Of course, if the true order of $a$, $b$, $c$ had been different, different comparisons might have been made, leading to different results. For example, if $c \lt b \lt a$, then we would have seen these comparisons: $$\begin{array}{ccc} a \lt b? & (no) & \begin{array}{|c|c|c|}\hline b & a & c\\\hline\hline\end{array}\\ a \lt c? & (no) & \begin{array}{|c|c|c|}\hline b & c & a\\\hline\hline\end{array}\\ b \lt c? & (no) & \begin{array}{|c|c|c|}\hline c & b & a\\\hline\hline\end{array}\\ \end{array}$$

There are a total of $3! = 6$ possible orderings of $a$, $b$, and $c$. The flowchart below, which is called a decision tree, compactly describes the comparisons made and the final array states associated with all $6$ possibilities.

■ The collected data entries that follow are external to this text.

Within r2SCAN, In2AlGaSe6 [P1] (at 8 GPa) is found to have a volume of 23.3 Å³/atom.

Within r2SCAN, Ti2ZrO6 [Cm] is found to have a volume of 11.6 Å³/atom.

Within r2SCAN+D3(BJ)-ATM, Zn6ZrLa [P-6m2] is found to have a volume of 18.1 Å³/atom.

Lu3Sb2S [P-3m1] was studied in HISS, where its volume equals 25.1 Å³/atom.

W2ZnO4 [Fd-3m] (-2.25% biaxial strain in the (111) plane) was studied in LDA, where its volume equals 10.7 Å³/atom.

Rh5Pb3 [Cmmm] was studied in PET-OMat-S (machine-learned potential), where its volume equals 17.7 Å³/atom.

Na2N2Cl [C2/m] was studied in PBEsol, where its volume equals 16.7 Å³/atom.

Cu2Si [Immm] was studied in N12, where its volume equals 12.1 Å³/atom.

Computed values

compound  space group  case  method  result  experiment
BSe (boron monoselenide)  #42  -  RPA@r2SCAN  ΔE_f -0.27 eV/atom  -
In3GaAl2As6  #25  -  DFT-PBEsol  B_0 63 GPa  -
MgV2O6  C2/m  -0.8% biaxial strain in the (010) plane  PET-OMat-S (machine-learned potential)  frequency of the lowest Γ-point optical mode (negative values denote imaginary frequencies) 108.5 1/cm  -
SrPbF6 (strontium hexafluoroplumbate)  #225  -  r2SCAN+SOC  mean atomic volume 22.4 Å³/atom  SrPbF6 (P42/mmc): volume = 15.20 Å³/atom (diffraction)
Lu2OSeF2  #166  -1% biaxial strain in the (11-20) plane  DFT-PBEsol  E_strained − E_unstrained 1.883 meV/atom; mean in-plane stress σ_∥ (positive = tensile) -2.129 GPa  -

Notice how the red and blue paths describe the comparisons made in the first and second example above, respectively.

Take a moment and convince yourself that this particular organization of comparisons and arrays results from the use of an insertion sort on each possible ordering of $a$, $b$, and $c$. Upon doing so, you should see that we could build a decision tree corresponding to any comparison-based sorting algorithm on $n$ elements.

Note that $\fbox{$a|c|b$}$ appears on level 3 (the top-most comparison is traditionally considered level 0). Consequently, when $a \lt c \lt b$, sorting $\{a,b,c\}$ involves 3 comparisons. Similarly, $\fbox{$b|a|c$}$ appears on level 2, and when $b \lt a \lt c$, only 2 comparisons are needed to sort $a,b,c$. With this in mind, it should be clear from the picture above that the maximum number of comparisons we need to worry about when sorting 3 elements with an insertion sort corresponds to the highest level of any of the arrays shown.

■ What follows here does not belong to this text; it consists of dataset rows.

DFT results

We ran PET-OMat-S (machine-learned potential) on tetragonal ordered Sc₀.₅Ga₀.₅N in P4/mmm (+4.5% biaxial strain parallel to (001)) and found that its strain energy is 40.34 meV/atom and its mean biaxial stress (tension positive) is 12.02 GPa.

When orthorhombic NbVSe₅ in Pmn2₁ is calculated with PBE+U, the volume is 29.0 Å³ per atom.

We ran GGA-PBE on Al2NP in R3m and found that its ρ is 2.683 g cm⁻³, its mean NN distance is 2.059 angstrom, its lattice parameter a is 3.485 angstrom, its unit-cell parameter c is 34.94 angstrom and its d_avg (Al site to first-shell neighbours) is 2.137 angstrom.

When wurtzite gallium antimonide is calculated with MACE-MPA-0+D3(BJ) (machine-learned potential), the G_H is 26.97 GPa, the aggregate Young's modulus Y (VRH) is 69.67 GPa, the C11 is 92.03 GPa, the C12 is 41.54 GPa, the C13 is 29.34 GPa and the C33 is 117.5 GPa. When GaSb (sphalerite, F-43m) is measured, the Young's modulus is 76 GPa. When GaSb (zincblende, F-43m) is measured, the shear modulus is 35.4 GPa (isotropic polycrystal average).

When tetragonal Ba₃HfTi₂O₉ in P4/mmm (strained +2.25% in shear between [100] and [001]) is calculated with GGA-PBEsol, the mean NN distance is 2.156 angstrom, the distance from titanium to the closest atom in its first coordination shell is 1.951 angstrom and the distance from Ti to its farthest first-shell neighbor is 2.030 angstrom.

We ran SevenNet-l3i5 (machine-learned potential) on trigonal Cr₄TiCN₄ in P3m1 and found that its G_H is 144.0 GPa, its aggregate Young's modulus Y (VRH) is 378.6 GPa, its C11 is 524.0 GPa, its C12 is 265.8 GPa, its C13 is 173.5 GPa and its C33 is 811.4 GPa.

We ran rev-vdW-DF2 on monoclinic ordered W₀.₅Mo₀.₅Te₂ in C2/m and found that its volume is 25.4 Å³ per atom.

We ran PBEsol+U on a free-standing 2D crystal of nickel thiophosphate (NiPS₃) (remark: not the ground state) and found that its largest on-site spin moment is 1.461 μB.

When quartz (silicon dioxide) in P3₂21 (-2% [0001] uniaxial strain) is calculated with AM05, the calculated band gap is 5.81 eV. In experiments on unstrained SiO2 (quartz, P3121), the band gap is 9.0 eV (approximate).

When orthorhombic InAlPSb in Pmm2 (strained +4.5% in shear between [010] and [100]) is calculated with GGA-PBE, the strain energy is 3.625 meV/atom and the stress in shear is 0.927 GPa.

When tetragonal RbMg₂AsS in I-4m2 is calculated with GGA-PBE, the ρ is 2.576 g cm⁻³, the mean NN distance is 2.607 angstrom, the lattice parameter a is 4.657 angstrom, the unit-cell parameter c is 14.33 angstrom and the average Mg-site bond length (3 nearest neighbors) is 2.540 angstrom.

When Na6SiS in P-6m2 is calculated with PET-OMat-S (machine-learned potential), the formation energy per atom is -0.28 eV/atom.

We ran mBJ on monoclinic HfGeSi₂O₈ in C2/m and found that its calculated band gap is 4.93 eV.

We ran GGA-PBE on ZrAgZnC2 in I-4m2 (-2.4% biaxial strain in the (001) plane, other dimensions held) and found that its lowest ω_opt(Γ) (< 0 if imaginary) is -31.03 1/cm.

When orthorhombic Pt₃Cd₃ZnSn in Pmm2 is calculated with PET-OMat-S (machine-learned potential), the G_H is 19.86 GPa and the aggregate Young's modulus Y (VRH) is 54.84 GPa.

When tetragonal ordered W₀.₇₅Mo₀.₂₅Se₃ in P4 is calculated with PBE0@PBE, the calculated band gap is 1.38 eV.

When Mg2Zn5O7 in Cm (-2.4% biaxial strain in the (001) plane) is calculated with GGA-PBEsol, the volume is 11.5 Å³ per atom.

When orthorhombic HgZn₃S₂Se₂ in Amm2 (-1% biaxial strain parallel to (010)) is calculated with PBE0@PBE, the calculated E_g (direct) is 2.606 eV.

When Sc3Ge2N3O4 in I-4m2 is calculated with r²SCAN, the ρ is 5.055 g cm⁻³, the mean NN distance is 1.956 angstrom, the lattice parameter a is 3.669 angstrom, the unit-cell parameter c is 18.85 angstrom and the average Ge-site bond length (5 nearest neighbors) is 1.858 angstrom.

We ran MACE-MPA-0 (machine-learned potential) on tetragonal Mg₂HfZrO₆ in P4/mmm (remark: without LO-TO splitting) and found that its highest Γ-point phonon frequency is 864 1/cm.

When monoclinic NiCoB₂ in P2₁/m is calculated with GGA-PBE, the density of states N(E) averaged over approximately E_F ± 0.2 eV is 0.505 states/eV per atom.

When monoclinic Pt₂Ni₂GeSi₃ in Pm (-0.8% biaxial strain parallel to (001)) is calculated with GGA-PBE, the density of states N(E) averaged over approximately E_F ± 0.2 eV is 0.330 states/eV per atom.

When tetragonal K₂La₂Hf₃O₁₀ in I4/mmm is calculated with GGA-PBE, the ρ is 6.732 g cm⁻³, the mean NN distance is 2.168 angstrom, the lattice parameter a is 4.069 angstrom, the unit-cell parameter c is 31.32 angstrom and the d_avg (Hf site to first-shell neighbours) is 2.011 angstrom.

We ran PET-OMat-S (machine-learned potential) on InGaSb2 in P3m1 and found that its formation energy per atom is -0.10 eV/atom.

Extending this idea, the more levels a decision tree has, the more comparisons we may need to make to sort any given array with the sorting algorithm used to generate the tree.

So to find a lower bound on the comparison cost of any sorting algorithm, the question becomes "What's the smallest number of levels $h$, that we could have in a decision tree connected to sorting $n$ items?"

To answer this question, note first that for $n$ items, there are $n!$ possible final array orderings. This means we will need at least this many arrays at the ends of the branches (we generally call these leaves) in the corresponding decision tree. (Indeed, we might have even more if more than one path of comparisons lead to the same array.)

Of course, the number of leaves for a tree of $h$ levels is at most $2^h$, obtained by adding all possible branches so that every leaf is on level $h$. To see this, consider the overlayed images of a red and gray tree below. Both have the same number of levels, but the gray tree has a maximum number of leaves for that many levels. Looking at this gray tree, note that there is $2^0=1$ circle on level $0$, $2^1=2$ circles on level $1$, $2^2=4$ circles on level $2$, $2^3=8$ on level $3$, and finally $2^4=16$ leaves on level $4$.

As such, $$n! \le \textrm{number of leaves} \le 2^h$$ Taking $\log_2$ of both sides gives us $$\log_2 (n!) \le h$$ Consequently, no comparison-based sorting algorithm can guarantee to sort $n$ items with less than $\log_2 (n!)$ comparisons!

We have established the desired lower bound, but it will be useful to go one more step and apply Stirling's Approximation, which tells us $\log_2 n! \sim n \log_2 n$. (We won't prove Stirling's result, as the above argument gives us plenty to digest already -- but the curious reader can find a proof here, if desired.)

Knowing the number of comparisons required by any comparison-based sorting algorithm is $\Omega(n \log_2 n)$ allows us to better see how the comparison cost functions for the sorting algorithms already discussed stack up against this ideal.